- [Exercise objective] Every line with the string "slab" should be copied from the data.

- [Data shown]
■ ■ ■ ■
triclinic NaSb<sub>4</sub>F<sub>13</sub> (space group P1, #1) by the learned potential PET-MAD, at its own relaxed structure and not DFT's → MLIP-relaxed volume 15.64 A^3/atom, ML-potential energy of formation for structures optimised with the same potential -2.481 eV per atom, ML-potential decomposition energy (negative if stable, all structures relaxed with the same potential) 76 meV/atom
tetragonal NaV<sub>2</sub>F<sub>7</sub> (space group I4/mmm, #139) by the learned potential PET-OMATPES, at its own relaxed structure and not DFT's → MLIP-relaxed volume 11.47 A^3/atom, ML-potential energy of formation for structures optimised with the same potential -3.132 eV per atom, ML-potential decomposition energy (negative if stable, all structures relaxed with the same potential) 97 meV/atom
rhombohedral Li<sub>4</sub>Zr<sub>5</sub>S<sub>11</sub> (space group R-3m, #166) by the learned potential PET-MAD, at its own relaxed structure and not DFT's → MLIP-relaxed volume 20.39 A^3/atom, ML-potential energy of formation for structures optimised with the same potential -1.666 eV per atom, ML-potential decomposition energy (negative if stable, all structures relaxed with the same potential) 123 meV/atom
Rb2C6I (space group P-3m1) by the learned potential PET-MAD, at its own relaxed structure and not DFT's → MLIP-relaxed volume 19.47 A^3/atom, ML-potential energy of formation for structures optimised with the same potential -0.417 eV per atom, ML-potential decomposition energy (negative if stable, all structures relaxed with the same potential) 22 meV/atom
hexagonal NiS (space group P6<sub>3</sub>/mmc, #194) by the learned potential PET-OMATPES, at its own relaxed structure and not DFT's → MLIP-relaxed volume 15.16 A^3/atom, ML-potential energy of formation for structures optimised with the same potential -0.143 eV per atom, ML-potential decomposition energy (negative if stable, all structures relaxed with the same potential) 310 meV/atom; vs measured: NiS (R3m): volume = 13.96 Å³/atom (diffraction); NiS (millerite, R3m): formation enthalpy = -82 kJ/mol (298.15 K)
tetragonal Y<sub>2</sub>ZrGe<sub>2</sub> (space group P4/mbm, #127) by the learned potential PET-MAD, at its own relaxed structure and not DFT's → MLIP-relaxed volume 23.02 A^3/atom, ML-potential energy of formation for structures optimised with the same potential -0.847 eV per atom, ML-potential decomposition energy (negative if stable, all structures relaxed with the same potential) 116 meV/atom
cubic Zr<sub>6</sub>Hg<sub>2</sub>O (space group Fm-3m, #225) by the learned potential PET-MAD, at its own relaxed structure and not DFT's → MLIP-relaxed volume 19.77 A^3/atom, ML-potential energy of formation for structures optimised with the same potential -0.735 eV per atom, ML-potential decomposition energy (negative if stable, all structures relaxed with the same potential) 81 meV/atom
■ ■ ■ ■
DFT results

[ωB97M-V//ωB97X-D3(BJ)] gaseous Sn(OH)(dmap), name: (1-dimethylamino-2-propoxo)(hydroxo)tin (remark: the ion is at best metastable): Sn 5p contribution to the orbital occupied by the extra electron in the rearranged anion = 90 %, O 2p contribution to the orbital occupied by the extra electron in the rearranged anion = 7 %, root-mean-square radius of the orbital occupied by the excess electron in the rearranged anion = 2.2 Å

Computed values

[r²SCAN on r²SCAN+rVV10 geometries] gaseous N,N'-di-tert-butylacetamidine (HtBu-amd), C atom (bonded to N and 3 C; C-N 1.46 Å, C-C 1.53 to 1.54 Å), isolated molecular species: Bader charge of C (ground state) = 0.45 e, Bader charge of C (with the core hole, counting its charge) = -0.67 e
■ ■ ■ ■
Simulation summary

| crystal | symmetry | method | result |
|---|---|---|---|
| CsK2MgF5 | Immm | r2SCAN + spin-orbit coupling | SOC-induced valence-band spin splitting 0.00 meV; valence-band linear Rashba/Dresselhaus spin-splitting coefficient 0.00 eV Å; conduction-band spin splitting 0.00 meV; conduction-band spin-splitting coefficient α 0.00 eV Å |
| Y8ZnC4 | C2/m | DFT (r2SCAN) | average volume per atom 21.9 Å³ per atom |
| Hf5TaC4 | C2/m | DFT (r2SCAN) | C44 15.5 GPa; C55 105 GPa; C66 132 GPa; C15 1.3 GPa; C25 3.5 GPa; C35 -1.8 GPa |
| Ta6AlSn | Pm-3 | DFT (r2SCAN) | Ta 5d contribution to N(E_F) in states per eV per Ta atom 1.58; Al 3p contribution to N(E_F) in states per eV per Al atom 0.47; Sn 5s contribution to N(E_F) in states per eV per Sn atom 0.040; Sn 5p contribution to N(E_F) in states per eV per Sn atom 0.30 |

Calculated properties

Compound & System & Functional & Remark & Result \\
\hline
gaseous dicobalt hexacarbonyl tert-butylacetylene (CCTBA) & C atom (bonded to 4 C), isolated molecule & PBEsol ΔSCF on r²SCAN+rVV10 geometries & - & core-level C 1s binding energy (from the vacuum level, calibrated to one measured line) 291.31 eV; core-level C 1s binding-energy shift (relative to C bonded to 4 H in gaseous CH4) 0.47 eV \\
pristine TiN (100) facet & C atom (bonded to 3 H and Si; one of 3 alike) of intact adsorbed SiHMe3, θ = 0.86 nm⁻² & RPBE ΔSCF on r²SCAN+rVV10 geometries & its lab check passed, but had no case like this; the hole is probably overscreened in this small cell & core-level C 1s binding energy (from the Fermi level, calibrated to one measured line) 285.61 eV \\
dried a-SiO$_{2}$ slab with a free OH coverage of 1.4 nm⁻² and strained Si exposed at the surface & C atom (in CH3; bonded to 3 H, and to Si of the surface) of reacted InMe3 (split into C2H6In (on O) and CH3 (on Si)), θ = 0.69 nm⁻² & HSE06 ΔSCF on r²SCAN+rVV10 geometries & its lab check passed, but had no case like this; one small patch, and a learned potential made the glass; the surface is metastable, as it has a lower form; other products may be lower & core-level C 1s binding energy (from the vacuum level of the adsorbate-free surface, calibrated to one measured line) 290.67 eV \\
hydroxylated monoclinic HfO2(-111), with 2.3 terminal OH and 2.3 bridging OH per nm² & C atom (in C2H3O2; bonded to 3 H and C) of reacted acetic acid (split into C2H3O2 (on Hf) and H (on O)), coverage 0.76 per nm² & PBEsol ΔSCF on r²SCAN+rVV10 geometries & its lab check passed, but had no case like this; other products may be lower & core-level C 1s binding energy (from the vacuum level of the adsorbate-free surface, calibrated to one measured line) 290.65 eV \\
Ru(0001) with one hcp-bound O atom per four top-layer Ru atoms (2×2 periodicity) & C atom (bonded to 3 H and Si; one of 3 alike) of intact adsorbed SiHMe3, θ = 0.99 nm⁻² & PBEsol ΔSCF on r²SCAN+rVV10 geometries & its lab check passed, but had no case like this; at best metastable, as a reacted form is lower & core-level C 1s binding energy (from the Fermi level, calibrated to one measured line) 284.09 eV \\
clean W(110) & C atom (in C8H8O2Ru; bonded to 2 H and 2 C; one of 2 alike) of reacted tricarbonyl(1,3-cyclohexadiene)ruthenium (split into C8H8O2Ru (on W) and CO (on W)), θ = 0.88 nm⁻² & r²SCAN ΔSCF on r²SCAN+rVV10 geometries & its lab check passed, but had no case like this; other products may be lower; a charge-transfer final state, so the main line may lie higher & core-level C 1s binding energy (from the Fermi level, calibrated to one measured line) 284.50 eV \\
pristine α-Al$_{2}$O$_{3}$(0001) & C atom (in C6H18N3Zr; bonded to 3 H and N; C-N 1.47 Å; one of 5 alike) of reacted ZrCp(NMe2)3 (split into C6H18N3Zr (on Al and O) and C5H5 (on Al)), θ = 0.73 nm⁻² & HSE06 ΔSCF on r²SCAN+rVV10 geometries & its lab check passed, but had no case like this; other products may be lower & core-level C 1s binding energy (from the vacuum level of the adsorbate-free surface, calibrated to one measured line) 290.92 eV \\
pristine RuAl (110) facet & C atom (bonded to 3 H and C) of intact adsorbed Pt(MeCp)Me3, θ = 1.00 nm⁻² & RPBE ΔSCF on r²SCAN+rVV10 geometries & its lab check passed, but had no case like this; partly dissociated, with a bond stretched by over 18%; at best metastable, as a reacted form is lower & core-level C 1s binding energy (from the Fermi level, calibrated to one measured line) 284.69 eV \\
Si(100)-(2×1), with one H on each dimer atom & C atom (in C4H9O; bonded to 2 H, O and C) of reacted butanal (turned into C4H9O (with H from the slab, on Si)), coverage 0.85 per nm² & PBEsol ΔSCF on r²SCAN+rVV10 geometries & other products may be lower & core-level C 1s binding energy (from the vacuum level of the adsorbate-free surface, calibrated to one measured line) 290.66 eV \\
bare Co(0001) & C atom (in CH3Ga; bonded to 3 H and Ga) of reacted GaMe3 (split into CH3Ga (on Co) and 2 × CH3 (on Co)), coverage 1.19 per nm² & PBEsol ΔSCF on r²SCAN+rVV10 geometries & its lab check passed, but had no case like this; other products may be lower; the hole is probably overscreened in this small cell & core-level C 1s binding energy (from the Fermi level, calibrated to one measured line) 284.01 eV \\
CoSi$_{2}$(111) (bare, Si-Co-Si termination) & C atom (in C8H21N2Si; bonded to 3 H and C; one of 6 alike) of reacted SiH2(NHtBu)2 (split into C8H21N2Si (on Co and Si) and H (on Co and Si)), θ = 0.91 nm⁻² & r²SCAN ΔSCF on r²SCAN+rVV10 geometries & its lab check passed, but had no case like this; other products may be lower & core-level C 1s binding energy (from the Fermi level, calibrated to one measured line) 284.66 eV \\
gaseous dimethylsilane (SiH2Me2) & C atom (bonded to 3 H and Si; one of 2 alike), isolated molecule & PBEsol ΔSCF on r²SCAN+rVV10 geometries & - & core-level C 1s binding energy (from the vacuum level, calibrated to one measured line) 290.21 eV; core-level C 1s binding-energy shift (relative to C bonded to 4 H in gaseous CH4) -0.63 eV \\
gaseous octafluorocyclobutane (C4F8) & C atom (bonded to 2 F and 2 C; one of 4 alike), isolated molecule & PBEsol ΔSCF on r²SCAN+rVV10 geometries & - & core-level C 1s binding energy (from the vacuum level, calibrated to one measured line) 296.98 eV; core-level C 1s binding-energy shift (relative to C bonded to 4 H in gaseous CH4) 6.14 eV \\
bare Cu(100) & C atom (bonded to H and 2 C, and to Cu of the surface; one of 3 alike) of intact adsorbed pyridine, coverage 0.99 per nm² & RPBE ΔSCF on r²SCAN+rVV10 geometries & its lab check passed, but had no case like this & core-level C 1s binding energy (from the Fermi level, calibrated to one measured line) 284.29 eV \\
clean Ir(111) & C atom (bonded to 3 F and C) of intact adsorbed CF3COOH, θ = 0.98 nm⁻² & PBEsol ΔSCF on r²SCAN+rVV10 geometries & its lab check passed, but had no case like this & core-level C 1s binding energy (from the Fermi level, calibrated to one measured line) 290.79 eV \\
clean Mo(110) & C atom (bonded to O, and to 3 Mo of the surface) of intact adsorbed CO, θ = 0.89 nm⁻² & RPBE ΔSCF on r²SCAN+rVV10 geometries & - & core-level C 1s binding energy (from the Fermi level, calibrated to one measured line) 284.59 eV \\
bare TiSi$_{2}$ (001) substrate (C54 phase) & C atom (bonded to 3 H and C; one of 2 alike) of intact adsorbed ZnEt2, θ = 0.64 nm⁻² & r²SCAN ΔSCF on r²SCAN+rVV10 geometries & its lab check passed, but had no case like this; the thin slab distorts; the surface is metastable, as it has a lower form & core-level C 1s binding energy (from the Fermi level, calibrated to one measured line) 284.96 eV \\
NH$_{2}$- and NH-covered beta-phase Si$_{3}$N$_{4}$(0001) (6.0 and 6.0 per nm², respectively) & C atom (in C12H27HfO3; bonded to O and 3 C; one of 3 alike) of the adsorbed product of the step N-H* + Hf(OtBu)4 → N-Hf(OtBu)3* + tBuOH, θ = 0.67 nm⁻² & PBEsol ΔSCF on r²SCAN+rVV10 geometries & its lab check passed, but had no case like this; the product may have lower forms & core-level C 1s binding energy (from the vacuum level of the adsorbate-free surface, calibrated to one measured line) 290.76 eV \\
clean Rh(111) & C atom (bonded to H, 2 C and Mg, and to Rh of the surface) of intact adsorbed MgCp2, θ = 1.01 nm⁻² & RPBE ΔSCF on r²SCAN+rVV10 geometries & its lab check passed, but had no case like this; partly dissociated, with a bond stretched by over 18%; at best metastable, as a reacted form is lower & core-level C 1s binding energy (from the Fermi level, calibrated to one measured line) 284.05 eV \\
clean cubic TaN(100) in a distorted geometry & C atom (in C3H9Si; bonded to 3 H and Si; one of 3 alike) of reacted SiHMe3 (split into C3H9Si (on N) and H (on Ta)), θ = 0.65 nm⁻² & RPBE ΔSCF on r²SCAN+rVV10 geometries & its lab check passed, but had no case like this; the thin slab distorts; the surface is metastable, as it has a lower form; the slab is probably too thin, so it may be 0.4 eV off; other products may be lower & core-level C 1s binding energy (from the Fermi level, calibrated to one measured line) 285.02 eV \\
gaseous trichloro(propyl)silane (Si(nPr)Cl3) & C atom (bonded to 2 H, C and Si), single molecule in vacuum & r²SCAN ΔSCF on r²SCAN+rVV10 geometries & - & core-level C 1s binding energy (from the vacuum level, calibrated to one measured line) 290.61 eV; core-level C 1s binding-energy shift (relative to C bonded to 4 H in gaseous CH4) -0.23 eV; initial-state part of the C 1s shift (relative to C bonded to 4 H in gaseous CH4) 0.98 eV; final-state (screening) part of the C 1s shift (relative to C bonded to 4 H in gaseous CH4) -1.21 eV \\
■ ■ ■ ■
- [Response box]
dried a-SiO$_{2}$ slab with a free OH coverage of 1.4 nm⁻² and strained Si exposed at the surface & C atom (in CH3; bonded to 3 H, and to Si of the surface) of reacted InMe3 (split into C2H6In (on O) and CH3 (on Si)), θ = 0.69 nm⁻² & HSE06 ΔSCF on r²SCAN+rVV10 geometries & its lab check passed, but had no case like this; one small patch, and a learned potential made the glass; the surface is metastable, as it has a lower form; other products may be lower & core-level C 1s binding energy (from the vacuum level of the adsorbate-free surface, calibrated to one measured line) 290.67 eV \\
Si(100)-(2×1), with one H on each dimer atom & C atom (in C4H9O; bonded to 2 H, O and C) of reacted butanal (turned into C4H9O (with H from the slab, on Si)), coverage 0.85 per nm² & PBEsol ΔSCF on r²SCAN+rVV10 geometries & other products may be lower & core-level C 1s binding energy (from the vacuum level of the adsorbate-free surface, calibrated to one measured line) 290.66 eV \\
bare TiSi$_{2}$ (001) substrate (C54 phase) & C atom (bonded to 3 H and C; one of 2 alike) of intact adsorbed ZnEt2, θ = 0.64 nm⁻² & r²SCAN ΔSCF on r²SCAN+rVV10 geometries & its lab check passed, but had no case like this; the thin slab distorts; the surface is metastable, as it has a lower form & core-level C 1s binding energy (from the Fermi level, calibrated to one measured line) 284.96 eV \\
clean cubic TaN(100) in a distorted geometry & C atom (in C3H9Si; bonded to 3 H and Si; one of 3 alike) of reacted SiHMe3 (split into C3H9Si (on N) and H (on Ta)), θ = 0.65 nm⁻² & RPBE ΔSCF on r²SCAN+rVV10 geometries & its lab check passed, but had no case like this; the thin slab distorts; the surface is metastable, as it has a lower form; the slab is probably too thin, so it may be 0.4 eV off; other products may be lower & core-level C 1s binding energy (from the Fermi level, calibrated to one measured line) 285.02 eV \\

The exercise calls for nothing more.